Two years ago today, January 10, 2013, is a date many of us who are now founding members of Cities Church will never forget.
It was the funeral of Henryk Otto Thiel, son of pastor Michael and Emily Thiel. Henryk was born July 27, 2012, and died January 6, 2013, due to complications resulting from brain damage in utero. He was with us 164 days.
Even in his tragically short life of five months and ten days, Henryk left a great effect on us. Our community is what it is today, in large measure, due to Henryk. Here’s a glimpse of that influence from the funeral message:
For many of us, especially us younger adults around Michael’s and Emily’s age, this was our first (or one of our first) awakenings to how messed up things really are in this world. This was one of our first up-close encounters with what it means that the creation is cursed and subjected to futility because of sin, and that the place we live is not yet the home we long for.

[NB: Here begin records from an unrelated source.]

Calculated properties

We ran rev-vdW-DF2 on Al in place of one Si atom in the top plane of the Mo/Si-terminated tetragonal MoSi2(110) surface and found that its Δz of Al from the topmost clean-surface atoms (positive outward) is 0.13 Å, its Al displacement from the ideal lattice site is 0.13 Å, its d_min(Al–Si) is 2.54 Å, its d_min(Al–Mo) is 2.71 Å, its AIM atomic charge q_Al is 1.49 e and its maximum relaxation distance of any host atom is 0.08 Å.
When one aluminum atom incorporated substitutionally on the titanium sublattice 1.0 Å beneath the C49-TiSi₂(021) surface terminated by silicon (axes a < c < b, Al relaxes off the site) is calculated with rev-vdW-DF2 (remark: the real surface would probably be partly covered by its own adatoms), the Δz of Al from the topmost clean-surface atoms (positive outward) is -0.24 Å, the Al displacement from the ideal lattice site is 0.85 Å, the d_min(Al–Si) is 2.48 Å, the AIM atomic charge q_Al is 1.45 e and the maximum relaxation distance of any host atom is 0.19 Å.
When Al-doped ferromagnetic Ni(100) (one Ni site substituted, 1.7 Å below the surface) is calculated with rev-vdW-DF2, the Δz of Al from the topmost clean-surface atoms (positive outward) is -1.69 Å, the Al displacement from the ideal lattice site is 0.00 Å, the d_min(Al–Ni) is 2.46 Å, the AIM atomic charge q_Al is 1.97 e, the change in the slab's magnetic moment is -2.5 μB and the maximum relaxation distance of any host atom is 0.04 Å.
When Al substituting for one Mo atom at a depth of 0.7 Å in Mo(111) is calculated with rev-vdW-DF2, the Δz of Al from the topmost clean-surface atoms (positive outward) is -0.65 Å, the Al displacement from the ideal lattice site is 0.08 Å, the d_min(Al–Mo) is 2.72 Å, the AIM atomic charge q_Al is 0.72 e and the maximum relaxation distance of any host atom is 0.08 Å.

At the PBEsol ΔSCF on r2SCAN+rVV10 geometries level, a surface Si atom (bonded to 3 Co and Si, and to N of the adsorbate; 0.1 Å above the adsorbate-free surface's top heavy atom) beside intact adsorbed HfCp(NMe2)3 on bare CoSi2(111), ending in a Si-Co-Si trilayer (coverage 0.91 per nm²) (remark: its lab check passed, but had no case like this) shows a Si 2p3/2 binding energy (referenced to the Fermi level, calibrated to one measured line) of 99.56 eV and a Si 2p3/2 CLS relative to the substrate component of -0.02 eV.
At the r2SCAN ΔSCF on r2SCAN+rVV10 geometries level, a surface Si atom (bonded to H and 2 Si, and to F of the adsorbate; 1.5 Å below the adsorbate-free surface's top heavy atom) beside reacted F2 (split into 2 × F (on Si)) on Si(100)-(2×1), with one OH and one H on each dimer, and every OH on the same side of the row (coverage 0.85 per nm²) (remark: other products may be lower) shows a Si 2p3/2 core-electron binding energy (CEBE) from the adsorbate-free substrate's vacuum level on a scale anchored to one measured line of 104.90 eV, a Si 2p3/2 CLS relative to the substrate component of 1.33 eV, an initial-state part of BE(Si 2p3/2) − BE(substrate Si 2p3/2) of 0.66 eV and a screening component of the substrate-referenced silicon 2p3/2 binding-energy shift of 0.67 eV.
At the PBEsol ΔSCF on r2SCAN+rVV10 geometries level, a surface Si atom (bonded to 3 O, and to F of the adsorbate; 1.7 Å below the adsorbate-free surface's top heavy atom) beside reacted XeF2 (split into FXe (on O) and F (on Si)) on amorphous SiO<sub>2</sub> surface at a coverage of 4.1 OH per nm² (coverage = 0.69/nm2) (remark: its lab check passed, but had no case like this; one small patch, and a learned potential made the glass; the surface is metastable, as it has a lower form; other products may be lower) shows a Si 2p3/2 core-electron binding energy (CEBE) from the adsorbate-free substrate's vacuum level on a scale anchored to one measured line of 109.20 eV and a Si 2p3/2 CLS relative to the substrate component of 0.61 eV.
At the PBEsol ΔSCF on r2SCAN+rVV10 geometries level, a surface Si atom (bonded to 4 Ni and Si, and to C and Co of the adsorbate; 0.1 Å above the adsorbate-free surface's top heavy atom) beside intact adsorbed CoCp(CO)2 on bare NiSi (010) substrate (Pnma axes, b < a, c) (coverage = 0.89/nm2) (remark: its lab check passed, but had no case like this; the thin slab distorts; the surface is metastable, as it has a lower form; partly dissociated, with a bond stretched by over 18%; a bond of the surface opens) shows a Si 2p3/2 binding energy (referenced to the Fermi level, calibrated to one measured line) of 99.58 eV and a Si 2p3/2 CLS relative to the substrate component of -0.19 eV.
At the PBEsol ΔSCF on r2SCAN+rVV10 geometries level, a surface Si atom (bonded to 3 N, and to C of the adsorbate; 0.5 Å above the adsorbate-free surface's top heavy atom) beside reacted AlMe2Cl (split into CH3Al (on N), CH3 (on Si) and Cl (on Si)) on pristine (10-10) facet of β-phase Si<sub>3</sub>N<sub>4</sub> (coverage = 0.76/nm2) (remark: its lab check passed, but had no case like this; other products may be lower) shows a Si 2p3/2 core-electron binding energy (CEBE) from the adsorbate-free substrate's vacuum level on a scale anchored to one measured line of 107.43 eV and a Si 2p3/2 CLS relative to the substrate component of 0.15 eV.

Calculated properties

With r2SCAN meta-GGA, we obtain for Zr2Ta2NbCo in C2/m a volume per atom of 18.6 Å³/atom.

Computed values

compound; space group; case; experiment; theory; remark; result
HfNbSnS6; P3m1; Se substituting for S (site 5 of 6), 1 in 24; -; r²SCAN; doubtful: it includes the strain energy of another functional's geometry; substitution energy 0.26 eV
BiSbS3; R3m; sheet, 2 layers; -; PBE+D3(BJ); -; "avg. NN distance rNN 2.736 Å; thickness d from the bottommost to the topmost atom 15.71 Å; average interlayer spacing 9.151 Å"
Hf3ZrO8; P1; -; -; GGA-PBEsol; -; average volume per atom 11.0 Å³ per atom
PZT 50/50 (Pb2ZrTiO6); Imm2; neutral Zr_{Ti} center, 40-atom cell, chemical potentials of the pure elements; -; GGA-PBEsol; doubtful: it includes the strain energy of another functional's geometry; ΔEf -1.06 eV
wurtzite aluminum phosphide; P6_3mc; (11-20) facet, 9.7 Å thin film; -; r²SCAN; -; surface energy σ 0.95 J/m^2
LiNa2AgO2; C2/c; -; -; GGA-PBE; doubtful; directionally averaged hole effective mass (harmonic mean) 2.277 mₑ
MgHfB4; Pmmm; -; -; GGA-PBEsol; -; DOS near EF (about ±0.4 eV) 0.217 states/eV per atom
Ta2NbSi6; C222; neutral Si-on-Ta antisite, 36-atom cell, from the pure elements; -; AM05; doubtful: it includes the strain energy of another functional's geometry; ΔEf 4.21 eV
β-tin; I4_1/amd; (110) facet, 10.3 Å thin film; bulk Sn (I41/amd): band gap 0 eV (a metal, no gap); GGA-PBE; -; calculated E_gap 0.00 eV
yttrium niobate (YNbO4); P2/c; (001) facet, 5.3 Å thin film; bulk YNbO4 (C2/c): optical gap 4.3 eV (luminescence excitation spectrum); HSE06@PBE; -; calculated E_gap 5.97 eV
NbMo2; P-3m1; (10-10) facet, 3.9 Å thin film; -; GGA-PBEsol; -; DOS near EF (about ±0.2 eV) 1.144 states/eV per atom
barium hydride (BaH2); Pnma; (001) facet, 3.9 Å thin film; -; PBEsol+D3(BJ); -; ionization potential 3.70 eV
zincblende gallium phosphide; F-43m; (110) facet, 15.6 Å thin film; electron affinity 3.45 eV (single crystal, (110) face, cleaved surface, approximate preliminary value, photoemission); GGA-PBE; -; E_vac − E_CBM 4.13 eV
rhombohedral aluminum fluoride; -; -; volume 10.92 Å³/atom (diffraction); GGA-PBE; -; average volume per atom 11.6 Å³ per atom
Ti2CN; R-3m; (11-20) surface, 9.1 Å film; -; GGA-PBE; -; work function φ 3.63 eV
WMoS4; P-6m2; neutral V_{Mo} center, 24-atom cell, chemical potentials of the pure elements; -; MACE-MPA-0 (machine-learned potential); doubtful: it includes the strain energy of another functional's geometry; ΔEf 5.54 eV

{"formula": "Ni7Fe5", "sg": "C2/m, No. 12", "xc": "r2SCAN", "shear modulus [GPa]": 67, "Young's modulus [GPa]": 179}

With SG4, we obtain for YSc3Sb3Te [#38] (remark: doubtful: it includes the strain energy of another functional's geometry) a Sc4Sb3Te–Y4Sb3Te mixing energy (Cmmm endmembers as reference) of 11.10 meV/atom.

Calculated properties

## Ga3Al2N4P [R3m, rhombohedral]
hybrid DFT (HSE06) results
enthalpy of formation: -0.69 eV per atom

When Ca4SeS3 (Pm-3m) is calculated with PET-MAD-S 1.6+D3(BJ) (machine-learned potential), the Debye characteristic temperature from elastic data is 422.9 K.

When tetragonal NbPdY (No. 107) is calculated with PBEsol, the Debye characteristic temperature from elastic data is 261.4 K.

We ran rigid-ion Morse (force field) on monoclinic Mg2O6SiSn (No. 9) and found that its Debye characteristic temperature from elastic data is 556.6 K.

When Ga3PAsSb (Imm2) is calculated with PET-OMat-S+D3(BJ) (machine-learned potential), the Debye characteristic temperature from elastic data is 306.4 K.

We ran PBEsol on orthorhombic ordered Ge0.375Si0.625 (No. 38) and found that its Debye characteristic temperature from elastic data is 483.2 K.

We ran PET-OMAD-S+D3(BJ) (machine-learned potential) on GaAl3B2N6 (Cm) and found that its Debye characteristic temperature from elastic data is 947.8 K.

When orthorhombic GeNiPdSi (No. 26) is calculated with PBEsol, the Debye characteristic temperature from elastic data is 421.6 K.

When LaY5Nb2O14 (C2/m) is calculated with MACE-MPA-0 (machine-learned potential), the Debye characteristic temperature from elastic data is 494.7 K.

When ZnGeO2 (Pm) is calculated with PBEsol, the Debye characteristic temperature from elastic data is 258.9 K.

When cubic CoFeTi2 (No. 225) is calculated with EAM (force field), the Debye characteristic temperature from elastic data is 370.9 K.

When trigonal Cd4Hg2S5Se (No. 156) is calculated with Stillinger-Weber (force field), the Debye characteristic temperature from elastic data is 266.8 K.

When tetragonal ordered Si0.5Ge0.5C (No. 115) is calculated with GFN1-xTB (tight binding), the Debye characteristic temperature from elastic data is 768.2 K.

When LiCa2Mg2B3N6 (Fmmm) is calculated with PET-OMat-S (machine-learned potential), the Debye characteristic temperature from elastic data is 507.2 K.

When trigonal Cs4I8InTl3 (No. 164) is calculated with PBE, the Debye characteristic temperature from elastic data is 87.70 K.

We ran PET-MAD-S 1.6 (machine-learned potential) on orthorhombic ordered In0.6Al0.4P (No. 44) and found that its Debye characteristic temperature from elastic data is 352.9 K.

We ran PET-OMAD-S (machine-learned potential) on tetragonal BaMoO8PbW (No. 82) and found that its Debye characteristic temperature from elastic data is 239.8 K.

When tetragonal AsCa4OSb (No. 107) is calculated with PBEsol, the Debye characteristic temperature from elastic data is 362.5 K.

We ran SevenNet-0 (machine-learned potential) on trigonal Ba2CoCuO6 (No. 164) and found that its Debye characteristic temperature from elastic data is 262.2 K.

When orthorhombic BaO6Sc2Zr (No. 26) is calculated with MACE-MPA-0 (machine-learned potential), the Debye characteristic temperature from elastic data is 498.2 K.

When monoclinic CrMoN6Ti4 (No. 12) is calculated with MACE-MPA-0 (machine-learned potential), the Debye characteristic temperature from elastic data is 680.4 K.

We ran MACE-MPA-0 (machine-learned potential) on monoclinic O8SiTiZr2 (No. 12) and found that its Debye characteristic temperature from elastic data is 695.0 K.

When MgCd4HgS6 (Cm) is calculated with SevenNet-0 (machine-learned potential), the Debye characteristic temperature from elastic data is 204.5 K.

We ran PBE on Ga2SbP (P-4m2) and found that its Debye characteristic temperature from elastic data is 309.4 K.

We ran r2SCAN on CsGaS2-mC16 and found that its Debye characteristic temperature from elastic data is 160.2 K.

{"compound": "FeCo5", "space_group": "P-62m", "system": "(10-10) surface, 11.1 Å film", "method": "DFT (PBEsol)", "vacuum work function [eV]": 4.5}
{"compound": "CdPb2S3", "space_group": "Immm", "method": "SevenNet-l3i5 (machine-learned potential)", "ΔEf [eV per atom]": -0.5}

Computed values

When CrFeNi2 (P4/mmm) is calculated with DFT-r2SCAN, the bulk modulus is 176 GPa. We ran DFT-r2SCAN on Nb3Mn8In (#8) and found that its bulk modulus is 88 GPa. When PdRhSe4 (#10) is calculated with r2SCAN+rVV10, the bulk modulus is 68 GPa. We ran r2SCAN+U on Mn2(HPO3)F2 (Pnma) and found that its bulk modulus is 64 GPa. We ran DFT-r2SCAN on V2WGe6 (#21) and found that its bulk modulus is 150 GPa. When CaPd6In5 (#65) is calculated with DFT-r2SCAN, the bulk modulus is 114 GPa. We ran DFT-r2SCAN on CaAuZn3 (#107) and found that its bulk modulus is 70 GPa. When FeAuF6 (#148) is calculated with r2SCAN+U, the bulk modulus is 25 GPa. We ran DFT-r2SCAN on ScFeAl5 (#123) and found that its bulk modulus is 98 GPa. We ran DFT-r2SCAN on Ca3CuRhO6 (#15) and found that its bulk modulus is 118 GPa. When SrCaRhZn (#160) is calculated with r2SCAN+rVV10, the bulk modulus is 30 GPa. We ran DFT-r2SCAN on Sc4FeRh5 (#123) and found that its bulk modulus is 158 GPa. We ran DFT-r2SCAN on La(CO3)F (#189) and found that its bulk modulus is 113 GPa. Measurements on La(CO3)F (hexagonal bastnäsite, P-62c) find a bulk modulus of 105 GPa (single crystal, 300 K, single-crystal XRD in diamond anvil cell). We ran r2SCAN+rVV10 on Rb2Ag2GeS4 (#15) and found that its bulk modulus is 24 GPa. When BaAuAs2 (#63) is calculated with r2SCAN+rVV10, the bulk modulus is 68 GPa. We ran DFT-r2SCAN on LiGaSiO4 (#146) and found that its bulk modulus is 98 GPa. When Y5NbRu6 (#71) is calculated with DFT-r2SCAN, the bulk modulus is 134 GPa. When C5H11Cl2O3V (P-1) is calculated with r2SCAN+rVV10, the bulk modulus is 14 GPa. When Y3SiSe2 (#71) is calculated with DFT-r2SCAN, the bulk modulus is 76 GPa. We ran DFT-r2SCAN on Mg2AgIn8 (#123) and found that its bulk modulus is 46 GPa. We ran DFT-r2SCAN on Hf2Co5GaB2 (#127) and found that its bulk modulus is 216 GPa. When Sr2AuIn6 (#164) is calculated with DFT-r2SCAN, the bulk modulus is 46 GPa. We ran DFT-r2SCAN on La2CoGaC (#123) and found that its bulk modulus is 83 GPa. We ran DFT-r2SCAN on Ba3NbO6 (P1) and found that its bulk modulus is 84 GPa. We ran r2SCAN+rVV10 on Cs8Au3Br4 (#12) and found that its bulk modulus is 11 GPa. We ran DFT-r2SCAN on eta-Hf3N2 (R-3m) and found that its bulk modulus is 223 GPa. When SrFe3Si2 (P63/mmc) is calculated with DFT-r2SCAN, the bulk modulus is 92 GPa. When Ca4MgIn5 (#123) is calculated with DFT-r2SCAN, the bulk modulus is 39 GPa. When ScHf5N4 (#12) is calculated with DFT-r2SCAN, the bulk modulus is 202 GPa. When Y3Mg3CuGa2 (#189) is calculated with DFT-r2SCAN, the bulk modulus is 65 GPa. We ran DFT-r2SCAN on PdAuF6 (#14) and found that its bulk modulus is 31 GPa. We ran DFT-r2SCAN on Mg2IrAu (#139) and found that its bulk modulus is 128 GPa.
Simulation summary

When ordered GaAs₀.₂₅P₀.₇₅ [P4̄3m, cubic] (temperature: 300) is calculated with DFT (PBEsol), the lattice thermal conductivity κl parallel to c at room temperature from Boltzmann transport calculations with the PBEsol functional is 43.75 W/m-K.
We ran DFT (PBEsol) on Al₂ZnSe₂S₂ [C2, monoclinic] (temperature: 300) and found that its lattice thermal conductivity κl parallel to c at room temperature from Boltzmann transport calculations with the PBEsol functional is 8.82 W/m-K.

For many of us who love the Thiels, the problem of pain has gone from being theoretical to being intensely personal. We’ve caught glimpses of God’s goodness in the midst of wave after wave of disappointment and pain, but we are learning the tough lesson that in this world, God’s goodness toward us rarely means ease, and often means great hardship. If this world and this life were all there is, we would be on the brink of despair. The tensions God is lovingly creating in our hearts in this fallen age are meant to be resolved in an age to come.
We’ve learned that saying God is good doesn’t mean that he makes our lives easy, but often that he makes them hard, but not joyless.
If we were to try to capture the heart of Henryk’s indelible stamp on our community, perhaps it would go something like this:
For those who have eyes to see, the main thing we’ll remember is the unexpected and surprising way the greatness of God was so clearly on display in Henryk’s life, and through his parents. It was not the greatness for which the world typically looks. It was a gospel greatness. It was the greatness of another world, one that’s not here yet, but is coming so quickly. It was the greatness of power in weakness (like 2 Corinthians 12:9). It was the greatness we sense when we catch a glimpse of divine strength in the very midst of human frailty.
If you walked with the Thiels during those these precious and painful days, perhaps here on the anniversary you’d be helped to read or listen again to the 18-minute message.
Or if you are newer to the community, or an outsider, and would like to learn a little bit about how Henryk has impacted us so greatly, you could browse the message, or explore “the works of God” in his life at the blog where Michael and Emily so beautifully kept a record of the ups and downs of his brief life and their walk of faith in the midst of such difficulty and pain.
Here on the second anniversary of his funeral, we thank God for Henryk Otto Thiel.